Once upon a time, you’d have to go to a fan gathering or convention to hear people speaking Fan. It’s the way that they talked when they were such big fans of something they speak with the faux authority of actually being involved in the subject rather than just a fan of it. There’s a lexicon that used to be exclusively used by fans which included phrases like “season”, “character arc”, “Plot development” and so on. Regular people never talked like that; the most they might observe in those legendary water cooler moments of old was that a TV programme or film was “great” or “crap”
Not any more. Nowadays everyone speaks Fan. You hear people who’ve never worn a Klingon mask or screamed at David Tennant talking about “season five”. They discuss story arcs like you can buy them at Tescos. It’s spread to other genres too; now people compare the merits of the plots and characters of seasons 3 and 4 of Doc Martin or Spooks for example. Even James Bond, the perennially unchanging spy now apparently luxuriates in a character arc.

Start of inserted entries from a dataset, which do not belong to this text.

Computed values

Q: What does DD-RSH-CAM give for triclinic YVS4 (#2) (under 3 GPa)?
A: The calculated electronic band gap is 2.55 eV.

Q: What does BLYP give for orthorhombic CrMo2Co6Zn3 (#65) (fixed CrMo2Ir6Zn3 cell)?
A: The DOS within ~0.4 eV of EF is 1.159 states/eV per atom.

Q: What does HSE give for cubic MgPtCuGa (#216)?
A: The atomic volume is 14.7 Å³/atom.

Q: What does OFR2 give for monoclinic CuAg2Ni3O6 (#12)?
A: The magnetization M is 0.24 μB per atom.

Task: estimate the SevenNet-0 (machine-learned potential) result for hexagonal Zr4N2SbS (#187).
Answer: G_VRH 53.61 GPa, Hill-averaged Young's modulus 142.8 GPa, C11 201.3 GPa, C12 101.1 GPa, C13 113.9 GPa and C33 219.2 GPa

Task: estimate the r²SCAN+D3(BJ) result for triclinic PtS2Cl6 (#2) (under 4 GPa).
Answer: lattice parameter a 4.771 Å, length of lattice vector b 5.609 Å, unit-cell parameter c 7.642 Å, density 4.071 g/cc, average nearest-neighbor distance ⟨dNN⟩ 2.109 Å and smallest first-neighbour distance of platinum 2.248 Å
When PtS2Cl6 (P-1) is measured, a = 4.339, b = 6.821, c = 8.174 Å (on the paper's own axes).

Q: What does vdW-DF3-opt1 give for hexagonal Sc2SbBi (#194) (under 2 GPa)?
A: The DOS within ~0.2 eV of EF is 0.231 states/eV per atom.

Q: What does BEEF-vdW give for Na5Li3S4 (Pm) (remark: doubtful: the cell and its end members may not have kept one structure)?
A: The E_mix (ref. Li2S and Na2S, both Pnma) is 3.832 meV per atom.

Task: estimate the PET-OMAD-S (machine-learned potential) result for fluorite-type PtSn2 (biaxial ε∥ = -2.4%, (110) plane).
Answer: minimum optical phonon frequency ω_min at the Γ point (imaginary modes negative) 121.5 cm^-1

Task: estimate the PBEsol+DMFT result for orthorhombic V2AlZn5 (#21).
Answer: calculated electronic band gap 0.00 eV

Q: What does GGA-PBEsol give for CsAuF6 (R-3)?
A: The minimum optical phonon frequency ω_min at the Γ point (imaginary modes negative) is 49.64 cm^-1, the ε∞ (isotropic average) is 2.463, the directionally averaged long-wavelength refractive index is 1.569 and the birefringence (ne − no) is 0.018.

Task: estimate the optB88-vdW result for CuCo5 (P-62m).
Answer: magnetization M 1.32 μB per atom

Q: What does r²SCAN+SOC give for MgNiO2 (I41/amd) (remark: not the ground state)?
A: The maximum atom-resolved spin moment is 1.679 Bohr magnetons and the largest absolute orbital contribution to an atom's magnetic moment is 0.083 Bohr magnetons.

Task: estimate the HSE result for Cu2As (Immm) (remark: doubtful: it includes the strain energy of another functional's geometry).
Answer: ΔEf -0.02 eV/atom

Task: estimate the WC result for tetragonal FePt2Ni (#123).
Answer: DOS within ~0.2 eV of EF 0.884 states/eV per atom, average Fermi velocity 3.119 10⁵ m/s, spin polarisation near the Fermi level -56.32 % and maximum atom-resolved spin moment 3.156 Bohr magnetons

Q: What does HSE12s give for rhombohedral KNbO3 (#160) (biaxial ε∥ = -1%, (11-20) plane)?
A: The calculated minimum direct energy gap is 4.733 eV.

Task: estimate the GGA-PBEsol result for Sn2Bi2Te4S (Cm).
Answer: ΔEf -0.21 eV/atom

Task: estimate the HSE result for orthorhombic Ta2PdSi2 (#71) (fixed Zr2PdSi2 cell).
Answer: DOS within ~0.2 eV of EF 0.237 states/eV per atom

Task: estimate the GGA-PBEsol result for orthorhombic Mn2SnO4 (#65) (remark: without LO-TO splitting).
Answer: ω_max(Γ) 540 cm^-1

Q: What does r²SCAN give for cubic ordered Hf0.5Zr0.5Zn (#225)?
A: The electron-phonon coupling strength λ is 0.102 and the electronic mean free path at room temperature is 18.75 nm.

Task: estimate the HSE result for tetragonal TiNiCuSi2 (#119).
Answer: C33 293.6 GPa, C44 80.71 GPa, Poisson's ratio from the Hill-averaged bulk and shear moduli 0.319, longitudinal wave velocity of the polycrystalline aggregate 6.709 km s⁻¹, polycrystalline shear wave velocity 3.462 km s⁻¹ and Debye temperature (elastic) 490.8 K

Task: estimate the GGA-PBEsol result for rhombohedral TaO (#166).
Answer: atomic volume 10.8 Å³/atom
When TaO (Fm-3m) is measured, the volume is 10.50 Å³/atom (diffraction).

Task: estimate the MACE-MPA-0 (machine-learned potential) result for monoclinic CsNaNb2O6 (#6).
Answer: incompressibility 53 GPa

Q: What does r²SCAN+rVV10 give for monoclinic BaPbO3 (#12)?
A: The atomic volume is 17.5 Å³/atom.
Experiment gives it a volume of 15.47 Å³/atom (diffraction).

Task: estimate the HSE result for tetragonal SrGa3Al (#107).
Answer: DOS within ~0.2 eV of EF 0.175 states/eV per atom

Task: estimate the GGA-PBEsol result for Ba2CuNiO4 (C2/m) (-1% biaxial strain in the (001) plane).
Answer: magnetization M 0.12 μB per atom

Q: What does r²SCAN+D4 give for CuBC4N4 (P-43m) (-0.8% biaxial strain in the (001) plane)?
A: The calculated minimum direct energy gap is 3.601 eV.

Q: What does GGA-PBEsol give for orthorhombic Sc2Pd2HgAu (#38)?
A: The minimum optical phonon frequency ω_min at the Γ point (imaginary modes negative) is 31.41 cm^-1.

Task: estimate the GGA-PBEsol result for CaZn2P2 (P-3m1) (remark: without LO-TO splitting).
Answer: ω_max(Γ) 298 cm^-1

Q: What does MACE-MPA-0 (machine-learned potential) give for tetragonal MgCuGa (#107) (remark: doubtful: it relaxed to a cell whose proportions differ from the given one's by over 8%)?
A: The atomic volume is 16.1 Å³/atom.

Task: estimate the r²SCAN result for RhPt3 (I4/mmm).
Answer: bulk resistivity at room temperature 12.8 μΩ cm

Task: estimate the GGA-PBEsol result for wurtzite ZnTe (remark: doubtful).
Answer: static εr 11.0
Measurements on ZnTe (zincblende, F-43m) find a static permittivity of 10.1 (single crystal, clamped).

Why has this happened? You can blame (if blame is something we should attach to this) the programme makers and the spate of behind the scenes items on TV and, especially on DVD. Interviews now talk of these matters in a way they never used to. In an age when we are told privacy is an untenable concept, people want to know everything. Secrets are only there to be discovered.
Thanks to Special Features, we now know all the nuts and bolts of film and television production.
Whereas once only dedicated fans talked about things like “scene sync” and “CSO” much to the bewilderment of anyone else, these days everybody knows about “motion capture” and “CGI”.
The natural progression of this has been an explosion in amateur things; much of it posted on the likes of You Tube because armed with the knowledge of production, thousands of people think they can make their own programmes. Meanwhile television is full of programmes whose outcome can be directly influenced by us when we vote. Calls may well be considerably higher from some providers but that doesn’t stop millions calling to save their favourite contestant being evicted from the house, kitchen, stage, jungle or ballroom. Or even to vote for their favourite building. Asparagus Academy and Strictly Plumbing can only be a heartbeat away.
It has been said, rather wisely, that every generation gets the entertainment it deserves and if we are either making it or voting to influence it, then that has never been truer. Fandom as a concept means little now because everybody is part of it but that creates a level of expectation that few endeavours can satisfy. Look at the speed with which Downton Abbey went from 2010’s huge new hit to 2011’s disappointment. That is Fan stuff through and through; what the music press used to refer to as the “build ‘em up and knock ‘em down syndrome”.
We can never go back, partly because technology won’t allow us, but mainly because people now expect to directly influence the entertainment they receive. The days when inside knowledge and analytical opinion were the exclusive province of fandom has gone forever.